What and who: The Queen is Dead, Long Live the Queen, by Octavia Cook
Where and when: Anna Miles Gallery, 4J, Canterbury Arcade, to October 31
I'm killing off Cook & Co," says jeweller Octavia Cook. That's not definite, hence the title of the show. Cook added the "& Co" tag at her first show at Anna Miles in 2005, part of the process of staking out territory in the world of art.
"It was born of a need to make more than just jewellery. It brings my family into it. It started off as my version of Tiffany & Co, a humble, no-frills version, but it has grown and expanded with every show," she says.
Two photographs made to accompany specific works show Cook picking up on the performance aspect of wearing an eye-catching piece of jewellery and turning it into performance art.
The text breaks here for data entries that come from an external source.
| formula | symmetry | case | theory | K0 [GPa] | measured |
|---|---|---|---|---|---|
| Ni₂Au | #164 | - | EAM (force field) | 129 | - |
| Ca₆Mg₂CN | #123 | 1 + 1 superlattice | HSE | 41 | - |
| hcp Al | P63/mmc | - | GGA-PBEsol | 79 | Al (fcc, Fm-3m): bulk modulus = 76 GPa |
| PtAuAg₂ | #160 | - | MACE-MPA-0 (machine-learned potential) | 128 | - |
| RhAuIn₄ | #123 | - | PET-MAD-S 1.6 (machine-learned potential) | 80 | - |
| TiNbAl₂ | #123 | 2 + 2 superlattice | r²SCAN | 136 | - |
| HfZrCu₂SnSiP₂ | #25 | 1 + 1 superlattice | PET-MAD-S 1.6 (machine-learned potential) | 128 | - |
| MgMnMo₂O₈ | #3 | 1 + 1 superlattice | SevenNet-0 (machine-learned potential) | 116 | - |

In one, she is seated in a chair in the corner of her parents' Pakuranga living room, which has been augmented by items like royal portraits added to things Cook grew up with.
A photo within the photo shows the interior of a maharajah's palace with an octagonal table with a mirror top, the model for the table Cook's pieces are displayed on.
"Mine is more a customised barbecue table," she says, picking up the theme of the shady cousin with aspirations to grandeur.
The other photo has Cook sitting in a narrow book-lined corridor at her husband's workplace. "I like the theatricality of it. It references portraits of genteel folk in their home library without being my own home or a genteel library."
While staged, the photos are less contrived than similar creations for a show two years ago. "There was more of a mask in those [earlier] photos. Now Octavia Cook is more in line with Cook & Co.
"It used to be I was more separated. I'm letting the guard down a little bit.
"Just before opening I felt nervous about how open it was. I mean, that's my parents' living room. I grew up in that house. I'm an Eastie!"
The brooch she wears in the library includes a large mosaic of the Taj Mahal with a drop pendant cameo below. The cameo inserts Cook's profile on to a Lady Di silhouette with the pie crust collar and floppy hair.
The millefiori technique used to create the Taj Mahal out of scraps of acrylic set in epoxy is also used for a pair of earrings featuring "the ancestral home and garage".
"I felt the need to balance out the grandeur of the Taj Mahal with my parents' house," Cook says. "They are both memorials in some way."
A plate-size brooch, the one she is wearing in the Pakuranga photo, is a cluster of white on white cameos of her alter egos: as Captain Cook, a sharina, a tsarina, a maharaja.
A medium-sized version is done black on black, memento mori style. Then there's the compressed "micro-dynasty" version, a small silver brooch in an edition of three. A jointed brooch is based on Mexican paper cut outs done for the day of the dead. The last work is a necklace made to look like a series of linked cigarettes holding up an ashtray, a smouldering commemorative souvenir.
Apart from the two photos, the works on the table and a decorated mirror for buyers who want to try pieces on, the gallery is empty. "It's probably the most minimal display I have done in a while. I wanted unapologetic jewellery," she says.
Cook also shows her work at contemporary jewellery co-operative Fingers, so the contrast with the gallery setting is instructive. "Here I have a whole room to work with and the work is seen in isolation which is interesting in jewellery, being such a small scale."
She says she doesn't differentiate between exhibition work she does at any place. "It's all just me and where I'm at the moment."
But when she's asked if she would show the larger works somewhere like Fingers, she says: "Possibly not. I do feel at Anna Miles I have licence to do anything and I make things because I really like the pieces."
As rigid prejudices about what art is have broken down, there has been space for jewellery to be made and accepted as contemporary art without abandoning its craft history.
"I wouldn't call myself a sculptor. I make jewellery and I like it to be worn even if crazy and slightly unwearable ... theatrical. It's important it is worn and can be worn."
Cook says it's hard to escape the fetishistic quality of jewellery. "I like the idea of someone spending a long time making a piece and seeing it in the finished piece, seeing the person behind the piece. I've never been interested in being abstract or just doing process.
"I always load things up with sentiment or layer symbols of my own."
Anna Miles says she shows Cook, whose work she first saw when Cook was a student at Unitec, because "it's the best art around".
"I would show someone who made beds if they made them well. I'm interested in things that are amazing, and I think this work is exceptional. Octavia is so thoroughly immersed in the jewellery tradition.
"Its engagement with craft is deeply conceptual. It scrambles the idea that you can separate making and thinking."